1
votes

I'm using angular2-rc4 with spring rest. I'm using spring authentication.
Spring authentication expects content-type to be application/x-www-form-urlencoded; charset=UTF-8 and post data in plain string format like "j_username=user&j_password=pass".
So I wrote the following code:

let data = 'j_username=user&j_password=password'; //Spring authentication expects data in this format.
let headers = new Headers({'Content-type': 'application/x-www-form-urlencoded; charset=UTF-8'});
let options = new RequestOptions({headers: headers});
 this.http.post(url, data, options).subscribe(
.....
....
);

When i execute this code through firefox, it going through without any issue. Data is reaching to server and authentication is working fine.
But when I do from chrome, its not working. Username and password are reaching to server with empty values.
I compared the request header of both chrome and firefox with the help of firebug. I noticed one difference. content-type is going properly in firefox but not in chrome. Below is the content type of both chrome and firefox:
Firefox: Content-type: application/x-www-form-urlencoded; charset=UTF-8
Chrome : Content-type: test/plain, application/x-www-form-urlencoded; charset=UTF-8

If you see chrome is automatically appending text/plain to its header.

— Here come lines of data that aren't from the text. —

A random alloy of Lu2TiSnO7 [Fd-3m, No. 227] was studied in r²SCAN, where its cell volume per atom equals 11.9 Å3/atom.
The (100) face of MgAlO(PO4) [P21/c, No. 14] (outermost layer Mg, subsurface O) was studied in r²SCAN, where its surface relaxation Δz of the outer Mg atoms (relative to the slab center, outward positive) equals -1.25 Å.
A C–F defect pair (C_O–F_O) in α-quartz SiO2 was studied in HSE06 (remark: C_O–F_O(-1) has rearranged away from the named sites), where its binding energy E_b (isolated defects minus complex) for Fermi level at the conduction band minimum equals 0.26 eV.
Ga and Ti on each other's sites in Ti6GaC4 [Cmcm, No. 63] (charge: 0) was studied in r²SCAN, where its formation energy of a close antisite pair equals 4.37 eV.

First-principles data

Q: What does r²SCAN on r²SCAN+rVV10 geometries give for one He atom in amorphous phosphosilicate with a 1:8 phosphorus-to-silicon atom ratio (represented by Si$_{32}$P$_4$O$_{74}$) (lowest-energy interstitial site of one cell, centre 2.95 Å from the nearest pristine host atom, shortest contact with the host He···O 2.96 Å) (remark: not checked against measurements; the glass is a bond-switching model)?
A: The binding energy of the dissolved species in the host (free gas as zero, negative if bound) is 0.00 eV.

{"formula": "clean Ru(0001) surface", "case": "reaction Hf(OtBu)4 → C16H35HfO4* + H* (by C-H scission; Hf(OtBu)4 = tetrakis(tert-butoxo)hafnium) at a full inhibitor layer of ethanol (bound by EtOH → C2H5O* + ½ H2; 5.7 per nm²), less one molecule per cell,, 1.57 nm² cell", "xc": "rev-vdW-DF2//r²SCAN+rVV10", "remark": "not checked against measurements; the inhibitors move aside, over an unknown barrier", "reaction energy from the separated reactants to the adsorbed products [eV]": -0.02}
Computed values

When Zr5Ta (P-62m) is calculated with HISS (remark: doubtful: differences from other cells or methods may come from unequal k-meshes, smearings or other settings), the electronic density of states near the Fermi level (within about 0.2 eV) is 0.887 states/eV per atom.

When the hafnium indium gallium carbide Hf₄InGaC₂ (P6̄m2) is calculated with GGA-PBEsol, the electronic density of states near the Fermi level (within about 0.2 eV) is 0.269 states/eV per atom, the G_H is 104.0 GPa, the E_Hill is 251.6 GPa, the elastic stiffness coefficient c11 is 301.6 GPa, the elastic stiffness coefficient c12 is 74.21 GPa and the elastic stiffness coefficient c13 is 72.17 GPa.

We ran SCAN on WHfSe₂Te₂ (P3m1) and found that its electronic density of states near the Fermi level (within about 0.2 eV) is 0.257 states/eV per atom.

When HfZr4Zn3 (P4/mmm) is calculated with r2SCAN-L (remark: doubtful: it relaxed to a cell whose proportions differ from the given one's by over 8%), the electronic density of states near the Fermi level (within about 0.2 eV) is 0.760 states/eV per atom.

When the nickel arsenide NiAs₂ (Pnnm) (with the lattice vectors of NiP₂) is calculated with r²SCAN, the electronic density of states near the Fermi level (within about 0.2 eV) is 0.259 states/eV per atom and the free-carrier plasma energy averaged over all directions is 4.158 eV.

We ran r2SCAN+rVV10 on TaS2F (Imma) and found that its electronic density of states near the Fermi level (within about 0.2 eV) is 0.136 states/eV per atom.

When RbReCl6 (R-3) (+1% biaxial strain in the (10-10) plane) is calculated with optB88-vdW, the electronic density of states near the Fermi level (within about 0.2 eV) is 0.610 states/eV per atom, the electron spin polarization in an energy window around E_F is 99.99 % and the max. atomic spin moment m_s is 1.537 μB.

We ran r2SCAN-L on Pd4Ni (I4/mmm) (+2% uniaxial strain along [110]) and found that its electronic density of states near the Fermi level (within about 0.2 eV) is 1.274 states/eV per atom, its electron spin polarization in an energy window around E_F is -44.85 % and its max. atomic spin moment m_s is 0.952 μB.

Computed values

| compound | space group | functional | result |
|---|---|---|---|
| orthorhombic CI<sub>3</sub>F | Pnma | r²SCAN+D3(BJ) | heat of formation -0.27 eV atom⁻¹ |
| hexagonal Al<sub>6</sub>AuCuLa<sub>6</sub>Si<sub>4</sub> | P-62m | TM | density of states within about 0.4 eV of the Fermi energy 0.464 states/eV per atom |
Computed values

L10 CuPd by r²SCAN (remark: doubtful: the cell and its end members may not have kept one structure) => mixing energy relative to Pd and Cu in the Fm-3m structure -125.2 meV atom⁻¹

| crystal | symmetry | system | functional | remark | substitution energy [eV] |
|---|---|---|---|---|---|
| Al2Cu2Ni | R-3m | Li dopant on a Ni site (LiNi), 1 of 7 replaced | r²SCAN+rVV10 | doubtful: it includes the strain energy of another functional's geometry | -0.2 |
| HfNbTi2O8 | Pmm2 | F substituting for O (site 8 of 8), 1 in 16 | r2SCAN meta-GGA | doubtful | 0.1 |
| In7GaAs8 | I-4m2 | P substituting for As (next to 4 In), 1 in 16 | GGA-PBEsol | - | 0.0 |
| B1 barium oxide | - | Cs dopant on a Ba site (CsBa), 1 of 27 replaced | r2SCAN meta-GGA | - | 4.0 |
| Hf3Si2 | P4/mbm | Fe substituting for Hf (6-fold site), 1 in 18 | HSE06 hybrid DFT | - | 2.3 |
| stannite Cu2HgSiTe4 | - | Mn dopant on a Si site (MnSi), 1 of 4 replaced | MACE-MPA-0 (machine-learned potential) | - | 0.1 |
| HfS3 (hafnium trisulfide) | P2_1/m | Ge dopant on a S site (GeS) (site 3 of 3), 1 of 24 replaced | PET-OMat-S+D3(BJ) (machine-learned potential) | - | 4.1 |
| CuGeInO4 | Cc | Sn dopant on a Ge site (SnGe), 1 of 4 replaced | GGA-PBEsol | - | 0.9 |
| ferroelectric orthorhombic zirconia | - | Re dopant on a Zr site (ReZr), 1 of 8 replaced | rMS-RPBEl | doubtful: it includes the strain energy of another functional's geometry | 8.2 |
| delafossite CuLaO2 | R-3m | Nb dopant on a Cu site (NbCu), 1 of 8 replaced | GGA-PBEsol | doubtful: two programs disagree under PBEsol | 1.4 |
| Zr6NO | P-31c | B substituting for O, 1 in 4 | r2SCAN meta-GGA | - | 5.5 |
| A15 AlV3 | - | Mo dopant on an Al site (Mo_{Al}), 1 of 8 replaced | BEEF-vdW | doubtful: it includes the strain energy of another functional's geometry | 0.2 |
| orthorhombic-II hafnium oxide | - | Sn dopant on a Hf site (SnHf), 1 of 8 replaced | GGA-PBEsol | - | 6.1 |
| Mo3Co3Al2 | R32 | Si substituting for Al, 1 in 8 | HSE06 hybrid DFT | doubtful: it includes the strain energy of another functional's geometry | 0.1 |
| Au3Si2Sr | P-1 | Al dopant on a Si site (AlSi) (6-fold site), 1 of 8 replaced | PET-MAD-S 1.6 (machine-learned potential) | - | -0.6 |
| zeta′-Au5Sn | - | Sc dopant on a Sn site (ScSn), 1 of 4 replaced | GGA-PBEsol | doubtful | -2.2 |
- low-density amorphous InGaZnO₄ (5.24 g/cm³), O atom (bonded to 2 In and 1 Zn; 3.55 Å from the defect) at interstitial H (charge -1; as a hydroxyl; nearest metals Ga at 2.5 Å, Zn at 2.5 Å, In at 2.7 Å, Zn at 3.0 Å and In at 3.1 Å): HSE06 on r2SCAN geometries (remark: such values missed their lab check; a learned potential made the glass; it may ionize in a larger cell; metals trap two of the electrons, and in HSE06 such forms are almost never as stable as charge +1; includes a lasting rearrangement of the glass) quadrupole coupling C_Q of ¹⁷O 6.10 MHz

First-principles data

r²SCAN+rVV10 with HSE06 band edges gives P42/mnm MnF2(110) on Pmn21 AgCd2GaS4(100) a band offset VBM(MnF2) − VBM(AgCd2GaS4) of -0.646 eV and a band offset CBM(MnF2) − CBM(AgCd2GaS4) of 1.95 eV.
r²SCAN+rVV10 with HSE06 band edges gives rhombohedral CaPtF6(10-11) on top of orthorhombic GeAsSe(001) a band offset VBM(CaPtF6) − VBM(GeAsSe) of -2.04 eV and a band offset CBM(CaPtF6) − CBM(GeAsSe) of 0.330 eV.
r²SCAN+rVV10 with HSE06 band edges predicts that cubic Ag2MoO4(110) on top of cubic OsSi(110) has a band offset VBM(Ag2MoO4) − VBM(OsSi) of -2.09 eV and a band offset CBM(Ag2MoO4) − CBM(OsSi) of 0.610 eV.
r²SCAN+rVV10 with HSE06 band edges gives cubic NaCl(100) on top of tetragonal CdSnAs2(100) a band offset VBM(NaCl) − VBM(CdSnAs2) of -2.58 eV and a band offset CBM(NaCl) − CBM(CdSnAs2) of 3.92 eV.
r²SCAN+rVV10 with HSE06 band edges predicts that cubic SnTe(100) on top of tetragonal Rb2CaH4(001) has a band offset VBM(SnTe) − VBM(Rb2CaH4) of 2.42 eV and a band offset CBM(SnTe) − CBM(Rb2CaH4) of -1.76 eV.
r²SCAN+rVV10 with HSE06 band edges predicts that tetragonal Nd2O2Te(103) on top of cubic PbS(100) (remark: 4f levels left out) has a band offset VBM(Nd2O2Te) − VBM(PbS) of -0.324 eV and a band offset CBM(Nd2O2Te) − CBM(PbS) of 1.41 eV.
r²SCAN+rVV10 with HSE06 band edges predicts that monoclinic ScAl3N4(010) [wurtzite (11-20)] on top of monoclinic NiPS3(001) has a band offset VBM(ScAl3N4) − VBM(NiPS3) of 0.611 eV and a band offset CBM(ScAl3N4) − CBM(NiPS3) of 2.66 eV.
Computed values

Formula; System; Functional; Effective coordination number of O; Mean bond length of O [Å]
antipolar orthorhombic (Pbca) ZrO2 with Al on 6.25% of the cation sites, Ge on 3.12% of the cation sites and compensating vacancies on 1.56% of the O sites; stress-free, one quasi-random Zr29Al2GeO63 cell; r2SCAN+rVV10; 3.3; 2.114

DFT results

orthorhombic europium dihydride in Pnma, orthorhombic, (001) slab, 6.9 Å thick film by r²SCAN => valence band maximum below the vacuum level 2.06 eV
FePSe in P21/c, (001) surface, 10.6 Å film by TM => valence band maximum below the vacuum level 5.15 eV
trigonal LuLiSTe in P3m1, trigonal, (11$\bar{2}$0) slab, 12.2 Å thick film by r²SCAN => valence band maximum below the vacuum level 5.30 eV
cubic SiSn in I2$_{1}$3, cubic, (001) slab, H-terminated 3.6 Å slab by GGA-PBEsol => valence band maximum below the vacuum level 4.45 eV
rhombohedral SnPb$_{4}$S$_{4}$Te in R3m, rhombohedral, (11$\bar{2}$0) slab, 4.2 Å thick film by WC => valence band maximum below the vacuum level 4.58 eV
RhTeCl in C2/m, sheet, 3 layers by HSE06+D3(BJ) => valence band maximum below the vacuum level 6.02 eV
monoclinic Mo$_{2}$S$_{3}$Te in P2/m, monoclinic, 2D slab, number of layers: 3 by DFT-LDA (remark: doubtful) => valence band maximum below the vacuum level 5.61 eV
tetragonal CsCl$_{2}$ in I4/mmm, tetragonal, (100) slab, 9.4 Å thick film by HSE12s => valence band maximum below the vacuum level 6.64 eV
rhombohedral rubidium(I) oxide in R$\bar{3}$m, rhombohedral, (11$\bar{2}$0) slab, 4.2 Å thick film by HSE (remark: doubtful: the cells may differ in a second way, such as a distortion that only some of them made, so their differences needn't come from the stated change) => valence band maximum below the vacuum level 2.29 eV
trigonal Zn$_{2}$TlRbSb$_{2}$ in P$\bar{3}$m1, trigonal, (11$\bar{2}$0) slab, 4.5 Å thick film by r²SCAN => valence band maximum below the vacuum level 4.16 eV
trigonal Cd$_{2}$NaKSb$_{2}$ in P$\bar{3}$m1, trigonal, (11$\bar{2}$0) slab, 9.6 Å thick film by GGA-PBEsol => valence band maximum below the vacuum level 3.68 eV
trigonal InCdTlBr$_{6}$ in P312, trigonal, (11$\bar{2}$0) slab, 3.5 Å thick film by HSE => valence band maximum below the vacuum level 7.70 eV
rhombohedral Bi$_{2}$SSe$_{2}$ in R3m, rhombohedral, 2D slab, number of layers: 3 by rVV10 (remark: doubtful) => valence band maximum below the vacuum level 6.32 eV
WO2Cl2 in Cc, sheet, 3 layers by HSE => valence band maximum below the vacuum level 8.92 eV
tetragonal PdRb$_{2}$Br$_{4}$Cl$_{2}$ in I4/mmm, tetragonal, (101) slab, 17.6 Å thick film by DFT-LDA => valence band maximum below the vacuum level 6.26 eV
diantimony triselenide, sulfur atom occupying a selenium lattice site (site 1 of 2) in a sheet, substitution level 1/18 by HSE (remark: doubtful: the result may have an error that comes from the set-up or the analysis) => valence band maximum below the vacuum level 5.38 eV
amorphous InGaZnO4 of low density (4.75 g/cm³), O atom (bonded to 1 In and 2 Ga; 3.92 Å from the defect) at an O vacancy holding one H (charge -1; as H on metal; the missing O was bonded to 2 In and 1 Zn; nearest metals In at 1.4 Å, In at 2.4 Å, Zn at 2.6 Å, Ga at 3.1 Å and In at 3.7 Å) by r2SCAN (remark: such values missed their lab check; a learned potential made the glass; metals trap two of the electrons, and in HSE06 such forms are almost never as stable as charge +1) -> ¹⁷O quadrupolar coupling constant C_Q 5.47 MHz, asymmetry parameter η of the electric field gradient tensor 0.56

Crystal  Space group  System  expt.  Theory  Remark  Result
triclinic Hg2ZnTe3  P1  point defect v_Zn^× (site 2 of 2), 24-atom simulation cell, with respect to the elemental phases  -  PBEsol  -  formation enthalpy 1.77 eV
monoclinic BiSb3SeTe5  Cm  point defect Se_Sb^× (site 2 of 3), 30-atom simulation cell, with respect to the elemental phases  -  rSCAN  doubtful: it includes the strain energy of another functional's geometry  formation enthalpy 1.38 eV
(11-20)-oriented trigonal AgCuAl3 surface  P3m1  8.4 Å thick film  -  PBE  doubtful: it includes the strain energy of another functional's geometry  surface energy 0.85 J/m^2
SnO2  P3121  (0001) surface, 10.6 Å film  -  SevenNet-0 (machine-learned potential)  -  surface energy 0.50 J/m^2
tetragonal Cu2NF  P-4m2  -  -  PBE  -  D(E) averaged from about 0.4 eV below to about 0.4 eV above E_F 0.355 states/eV per atom
monoclinic SnGeBi4Se8  Cm  atomically thin sheet, layer number N = 1  -  r2SCAN+D3(BJ)  doubtful  IP 5.80 eV
(11-20)-oriented L11 NiCu surface  -  6.3 Å thick film  -  PBE  -  D(E) averaged from about 0.2 eV below to about 0.2 eV above E_F 1.127 states/eV per atom; spin polarisation near the Fermi level -54.71 %; largest local spin magnetic moment μ_spin 0.537 μ_B
hexagonal MgVAs2  P6_3/mmc  point defect Ga_Mg, on 1 of 8 sublattice sites  -  PBE  -  ΔE_sub 1.06 eV
rhombohedral TaCo3  R-3m  -  volume = 12.21 Å³/atom (diffraction)  PET-OMat-S (machine-learned potential)  -  volume per atom 12.0 Å³ per atom
TiNbCo4  F-43m  neutral Ti vacancy, 24-atom cell  -  PBEsol  -  avg. 1NN radial relaxation around the defect (+ outward, − inward) -0.042 Å; maximum displacement of a host atom from its unrelaxed position 0.251 Å
(11-20)-oriented trigonal ordered Mg0.5Zn0.5O surface  P3m1  6.6 Å thick film  Mg0.5Zn0.5O (alloy, P63mc): band gap = 4.5 eV (film)  LDA  -  calculated lowest direct bandgap 2.154 eV
rhombohedral Hf3WC4  R-3m  point defect v_C^× (next to 6 Hf), 32-atom simulation cell, with respect to the elemental phases  -  PBEsol  doubtful: it includes the strain energy of another functional's geometry  formation enthalpy 1.63 eV
trigonal ordered W0.5Mo0.5Al5  P312  point defect v_Al^× (site 5 of 5), 36-atom simulation cell, with respect to the elemental phases  -  PBE  -  formation enthalpy 1.98 eV
monoclinic La3Y3Nb2O14  Pm  -  -  SevenNet-0 (machine-learned potential)  -  volume per atom 14.4 Å³ per atom
Li2GaAlO4  C2/m  -  -  PBEsol  -  average electron effective mass 0.47 m_0
monoclinic HfSiC2  Cm  -  -  PBEsol  -  unit-cell edge length a 5.720 Å; unit-cell edge length b 3.303 Å; c 22.16 Å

DFT (r2SCAN) predicts that orthorhombic EuBi₂S₄ (space group Pnma, orthorhombic) has a rms displacement along one axis at 0 K (Eu) of 0.041 Å, a rms displacement along one axis at 0 K (Bi) of 0.038 Å and a rms displacement along one axis at 0 K (S) of 0.056 Å.
DFT (r2SCAN) predicts that paolovite (Pd₂Sn) (at a temperature of 300 K) (remark: metallic, and in good metals electrons carry most of the heat; the lattice part leaves out scattering by electrons, so may be too high) has an electronic thermal conductivity by Wiedemann Franz at 300 K of 38 W/(m K), a lattice thermal conductivity (a) of 0.84 W/(m K), a lattice thermal conductivity (b) of 1.1 W/(m K) and a lattice thermal conductivity (c) of 1.1 W/(m K).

compound, space group, theory, result
monoclinic CoLi2NiO4, "C2/m, No. 12", r²SCAN+U, net magnetic moment 0.00 μB per atom
YbFeB4, Cmmm, r2SCAN meta-GGA, formation energy -0.54 eV per atom
hexagonal BiF6Tl, "P-6m2, No. 187", r2SCAN meta-GGA, volume 12.3 Å³ per atom
LiMnSiO4, Imma, r2SCAN meta-GGA, net magnetic moment 0.00 μB per atom
hexagonal Cs2ILaO6, "P63mc, No. 186", HSE06 hybrid DFT, calculated band gap 4.25 eV
trigonal HfN2Zn, "P3m1, No. 156", r2SCAN meta-GGA, density 9.37 g/cm³; energy above competing phases -69 meV/atom; cohesive energy 5.53 eV/atom
trigonal GaHSiSr, "P3m1, No. 156", r²SCANh, calculated least direct gap 1.86 eV; density 4.14 g/cm³; energy above competing phases -19 meV/atom
CsFe2O3Cl, R3m, DFT (PBE), density 3.05 g/cm³; energy above competing phases 79 meV/atom; cohesive energy 4.46 eV/atom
Calculated properties

compound & space group & theory & remark & energy of the minimum direct gap above E_g in r²SCAN-based G₀W₀ [eV] \\
\hline
orthorhombic perovskite NaTaO3 & Pnma & G0W0@r²SCAN & - & 0.00 \\
M'-fergusonite HoTaO4 & - & G0W0@r²SCAN & 4f levels left out & 0.43 \\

formula & symmetry & functional & volume per atom [Å^3/atom] \\
\hline
Ni2CuGa & P4/mmm & DFT-r2SCAN & 11 \\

When tetragonal ordered Mg0.5Hg0.5Se (#115) is calculated with LDA, the lowest ω_opt(Γ) (< 0 if imaginary) is 35.85 cm⁻¹. We ran PET-OMAD-S (machine-learned potential) on tetragonal Cu-Bi-Sn compound Cu3Bi3Sn2 (#99) and found that its lowest ω_opt(Γ) (< 0 if imaginary) is -26.61 cm⁻¹. When hexagonal tungsten tin sulfide WSnS4 (#187) is calculated with PBE+D3(BJ), the lowest ω_opt(Γ) (< 0 if imaginary) is 31.46 cm⁻¹. We ran SevenNet-l3i5 (machine-learned potential) on delta-WN (P-6m2) and found that its lowest ω_opt(Γ) (< 0 if imaginary) is 216.5 cm⁻¹. We ran GGA-PBEsol on rock-salt ScN (#225) (biaxial ε∥ = -3%, (001) plane) and found that its lowest ω_opt(Γ) (< 0 if imaginary) is 216.5 cm⁻¹. We ran PET-OMat-S (machine-learned potential) on AgAlCl4 (P-42c) and found that its lowest ω_opt(Γ) (< 0 if imaginary) is 24.93 cm⁻¹. When CuPt-ordered In0.5Ga0.5Sb ((0001) biaxial strain, ε∥ = -2.25%, ε⊥ = 0) is calculated with GGA-PBE, the lowest ω_opt(Γ) (< 0 if imaginary) is 32.29 cm⁻¹. When orthorhombic ordered CsPbCl0.5Br2.5 (#42) is calculated with LDA, the lowest ω_opt(Γ) (< 0 if imaginary) is 19.40 cm⁻¹. When hexagonal close-packed Ni (uniaxial strain ∥ [1-100]: -0.8%) is calculated with MEAM (force field), the lowest ω_opt(Γ) (< 0 if imaginary) is 155.8 cm⁻¹. When cubic KBaTiNbO6 (#216) is calculated with GGA-PBEsol, the lowest ω_opt(Γ) (< 0 if imaginary) is -170.2 cm⁻¹. When cubic ordered Na0.75Li0.25Br (#215) is calculated with MACE-MPA-0 (machine-learned potential), the lowest ω_opt(Γ) (< 0 if imaginary) is 40.83 cm⁻¹. We ran PBE+D3 on trigonal BaGaGeH (#156) (biaxial ε∥ = +4.5%, (11-20) plane) and found that its lowest ω_opt(Γ) (< 0 if imaginary) is 78.21 cm⁻¹. When hexagonal europium silver copper arsenide Eu2AgCuAs2 (#187) is calculated with MACE-MPA-0 (machine-learned potential), the lowest ω_opt(Γ) (< 0 if imaginary) is 51.06 cm⁻¹. We ran GFN1-xTB (tight binding) on monoclinic indium gallium aluminum arsenide InGaAlAs3 (#8) and found that its lowest ω_opt(Γ) (< 0 if imaginary) is 20.46 cm⁻¹. We ran GGA-PBE on quartz (SiO2) (#154) and found that its lowest ω_opt(Γ) (< 0 if imaginary) is 112.3 cm⁻¹ and its one-third of the trace of the high-frequency dielectric tensor is 2.418. As measured, it has an electronic permittivity of 2.4 (α-quartz). When CsInHf2O6 (P4/mmm) (at 6 GPa) is calculated with GGA-PBE, the lowest ω_opt(Γ) (< 0 if imaginary) is -170.8 cm⁻¹.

Computed values

Within PBEsol, a single Ag adatom at a B step (with a triangular microfacet) of Cu(111) (remark: the same calculation in r2SCAN+rVV10 missed its lab check on metal adatoms) is found to have a ΔE_ads at the bottom of the step, from the free atom (negative for exothermic adsorption) of -3.181 eV.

LAK run on La2Pd4AsP3 (space group Amm2) (remark: doubtful: it includes the strain energy of another functional's geometry) finished: mixing energy relative to LaPd2As2 and LaPd2P2 in the I4/mmm structure = 5.222 meV/atom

Calculated properties

WC run on tin dioxide (No. 180) finished: electron effective mass = 0.36 m_e [experimental value: SnO2 (P42/mnm): electron mass 0.3 m_e (density-of-states)]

I'm not getting the reason behind this.
Note: This code was working with angular2-rc1. Started facing issue after upgrading to rc4.
Please help
Thanks

1
There's an issue on Angular2's Github regarding this. Issue #9452, so It looks like in RC5+ they'll have this fixed. - Post Impatica

1 Answers

0
votes

I was struggling for this issue since 2 days and just after posting this question, I got solution in angular2-rc4 code. I'm posting solution here so that it can help others.
I changed my code as shown below and it started working: From: let headers = new Headers({'Content-type': 'application/x-www-form-urlencoded; charset=UTF-8'}); To: let headers = new Headers(); headers.append('Content-Type', 'application/x-www-form-urlencoded; charset=UTF-8');

But I'm still not sure how the previous code was working in firefox.